Third, a terrorist attack from a plane has the potential to be much more deadly than one on a bus.  At the very least, there are more people on a plane than on a bus. But terrorists can also inflict significantly more damage crashing a plane into a tall building or a secure location than they can running a bus into a similar target. Planes can crash into locations that cars and buses cannot even travel to (for example, the White House). This makes a hijacked plane much more dangerous than a hijacked bus.
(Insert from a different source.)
dose": [3.5, 14, 14, 16, 18, 19, 23], "at_400_°C_where_the_cycles_give_no_growth": {"left_on_each_nm2": {"Si*": 13, "O*": 7.8, "cyclo[CCCHCHCH]*": 1.9, "SiI*": 0.082}, "most_limiting_step": "2 OH* → H2O* + O*, in the dose and purge of SiH2I2. Its barrier on the bare face is 0.89 eV. Made ten times faster both ways, it raises the growth a few cycles later from 0.04 to 0.2, the most of 20 tried that pile up no residue. Over the last 20 of 200 more cycles the mean growth is 0.17 with that haste, and 0.048 without."}}, "r²SCAN+rVV10": {"outcomes": {"50 to 300 °C": "no growth of NiSi, with solid Si3N4 favoured", "325 to 550 °C": "no growth of NiSi, with solid SiO2 favoured", "575 to 600 °C": "self-limited growth, off the film's composition, with solid SiC favoured", "625 to 650 °C": "self-limited growth, off the film's composition, with solid C favoured"}, "°C": [100, 150, 200, 250, 300, 350, 400], "Ni in a cycle": [0, 0, 0, 0.0072, 0.012, 0, 0.0057], "Si in a cycle": [0.032, 0, 0, 0.015, 0.024, 0, 0.011], "Ni from the precursor alone, with no sink for its carbon": [0, 0, 0, 0, 0.015, 0, 0], "Ni from the precursor alone, if its residues can form solids, and its carbon graphite, with no barrier": [0, 0, 0, 0, 0.015, 0, 0], "still_changing_in_the_last_cycle": "75 to 125 and 250 to 450 °C", "C left in broken ligands by its first dose": [1.2, 14, 14, 16, 18, 18, 20], "at_400_°C_where_the_cycles_give_no_growth": {"left_on_each_nm2": {"O*": 11, "Si*": 9.5, "SiI*": 1.4, "cyclo[CCCHCHCH]*": 1.2}, "most_limiting_step": "The face is still slowly filling with O, of which the doses remove less than they bring."}}, "optB88-vdW": {"outcomes": {"50 to 175 °C": "no growth of NiSi, with solid Si3N4 favoured", "200 to 500 °C": "no growth of NiSi, with solid SiO2 favoured", "525 to 550 °C": "self-limited growth, off the film's composition, with solid SiO2 favoured", "575 °C": "self-limited growth, off the film's composition, with solid SiC favoured", "600 °C": "self-limited growth, off the film's composition, with solid C favoured", "625 to 650 °C": "self-limited growth, off the film's composition, with solid SiC favoured"}, "°C": [100, 150, 200, 250, 300, 350, 400], "Ni in a cycle": [0, 0, 0.005, 0.015, 0.007, 0, 0], "Si in a cycle": [0, 0.015, 0.01, 0.03, 0.015, 0.0078, 0.0078], "Ni from the precursor alone, with no sink for its carbon": [0, 0, 0, 0.015, 0, 0, 0], "Ni from the precursor alone, if its residues can form solids, and its carbon graphite, with no barrier": [0, 0, 0, 0.015, 0, 0, 0], "still_changing_in_the_last_cycle": "50 to 525 °C", "C left in broken ligands by its first dose": [7.0, 14, 14, 16, 18, 20, 23], "at_400_°C_where_the_cycles_give_no_growth": {"left_on_each_nm2": {"Si*": 13, "O*": 8.4, "cyclo[CCCHCHCH]*": 1.8}, "most_limiting_step": "2 OH* → H2O* + O*, in the dose and purge of SiH2I2. Its barrier on the bare face is 0.95 eV. Made ten times faster both ways, it raises the growth a few cycles later from 0.0039 to 0.02, the most of 1 tried that pile up no residue. Over the last 20 of 200 more cycles the mean growth is 0.035 with that haste, and 0.0038 without."}}, "RPBE": {"outcomes": {"50 to 325 °C": "no growth of NiSi, with solid Si3N4 favoured", "350 to 550 °C": "no growth of NiSi, with solid SiO2 favoured", "575 °C": "self-limited growth, off the film's composition, with solid SiC favoured", "600 to 650 °C": "self-limited growth, off the film's composition, with solid C favoured"}, "°C": [100, 150, 200, 250, 300, 350, 400], "Ni in a cycle": [0, 0, 0, 0.012, 0.029, 0.015, 0], "Si in a cycle": [0, 0, 0, 0.013, 0.03, 0.022, 0.045], "Ni from the precursor alone, with no sink for its carbon": [0, 0.01, 0, 0.011, 0.0074, 0.008, 0], "Ni from the precursor alone, if its residues can form solids, and its carbon graphite, with no barrier": [0, 0.01, 0, 0.011, 0.0074, 0.008, 0], "still_changing_in_the_last_cycle": "50 to 125, 225 to 475 and 525 to 550 °C", "C left in broken ligands by its first dose": [0.011, 0.59, 8.1, 14, 14, 15, 14], "at_400_°C_where_the_cycles_give_no_growth": {"left_on_each_nm2": {"O*": 6.7, "Si*": 2.6, "cyclo[CCCHCHCH]*": 0.89, "Ni*": 0.069}, "most_limiting_step": "2 OH* → H2O* + O*, in the dose and purge of SiH2I2. Its barrier on the bare face is 1.06 eV. Made ten times faster both ways, it raises the growth a few cycles later from 0.0043 to 0.02, the most of 5 tried that pile up no residue. Over the last 20 of 200 more cycles the mean growth is 0.025 with that haste, and 0.0032 without."}}, "rev-vdW-DF2, if every adsorbate crowds every other": {"50 to 250 °C": "no growth of NiSi, with solid Si3N4 favoured", "275 to 375 °C": "no growth of NiSi, with solid C favoured", "400 to 475 °C": "self-limited growth, off the film's composition, with solid SiC favoured", "500 to 575 °C": "self-limited growth, off the film's composition", "600 to 650 °C": "self-limited growth, off the film's composition; a dose converts or removes nearly all of the main solid within reach, so the amounts may depend on that assumed depth"}, "rev-vdW-DF2, if a metal atom can join or leave the film with one halogen, as at a kink": {"50 to 125 °C": "no growth of NiSi, with solid Si3N4 favoured", "150 to 250 °C": "no growth of NiSi, with solid SiO2 favoured", "275 °C": "no growth of NiSi, with solid Si3N4 favoured", "300 to 450 °C": "no growth of NiSi, with solid SiO2 favoured", "475 to 550 °C": "self-limited growth, off the film's composition, with solid SiO2 favoured", "575 to 650 °C": "self-limited growth, off the film's composition, with solid C favoured"}}, "one_simulated_cycle": {"about": "Cycle 51 of rev-vdW-DF2's simulation at 475 °C, on each nm². Only the largest amounts are given.", "doses": [{"dose": "NiCp(NO)", "gases_given_off_less_taken_up": {"NiCp(NO)(g)": -0.18, "N2(g)": 0.087, "CpH(g)": 0.034, "H2(g)": 0.023, "C2H2(g)": 0.021, "CO(g)": 0.013}, "left_after_its_purge": {"Si*": 12, "O*": 7.5, "cyclo[CCCHCHCH]*": 2.0, "cyclo[CH(Si)CHCHCHCH]*": 0.1}, "change_in_solids": {"NiSi2(s)": 0.18}}, {"dose": "SiH2I2", "gases_given_off_less_taken_up": {"SiH2I2(g)": -580, "SiI2(g)": 580, "H2(g)": 580, "HI(g)": 0.56, "I(g)": 0.14, "H2O(g)": 0.11, "CpH(g)": 0.095}, "left_after_its_purge": {"Si*": 13, "O*": 7.3, "cyclo[CCCHCHCH]*": 2.0}, "change_in_solids": {}}], "atoms_still_piling_up_in_each_cycle": {"O": 0.0067}}, "simulated_window_up_to_400_°C": {"rev-vdW-DF2": "none", "r²SCAN+rVV10": "none", "optB88-vdW": "none", "RPBE": "none", "agreement": "No functional has one.", "rev-vdW-DF2, if every adsorbate crowds every other": "none", "rev-vdW-DF2, if a metal atom can join or leave the film with one halogen, as at a kink": "none"}}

Fourth, an attack from the sky is more emotionally damaging than one from the ground. We are unfortunately becoming more used to mass shootings and other threats on the ground. Part of the reason that 9/11 scared Americans so much was that it was the first time that we were attacked from the sky. That’s part of what makes drones so scary for Middle Easterners. You can’t see them and don’t know that they’re there – but they can strike at any moment. Before 9/11, we didn’t think twice about such a threat. Afterwards, we are now all alert and aware that we are not immune. A bus bombing would terrify us, but we can see a bus coming from a distance and can attempt to avoid it if it’s heading right at you. If you are so scarred from such an event, you can avoid buses for the rest of your life. You can’t avoid a plane striking your home or office out of nowhere. You don’t see it coming until it’s too late and there’s no way to fully protect yourself. That fear sticks with you for the rest of your life.

For all those reasons, terrorists have greater incentives to hijack a plane than a bus. That’s why Yglesias’s analogy doesn’t work. Now, there are some TSA policies that almost certainly have costs greater than their benefits (banning pocket knives) and Yglesias is right that we need agencies to conduct cost-benefit analyses more often. With specific estimates of the costs and benefits of a proposed policy, politicians will have more confidence in supporting less security. After all, no politician wants to risk advocating for reduced security and then face voters if a terrorist attack does happen. This biases the entire system towards excessive security. At least with a cost-benefit analysis, Congressmen will have specific statistics to show their constituents for why they voted for such a policy. If that alone can reduce the bias in the system, it’s worth a shot.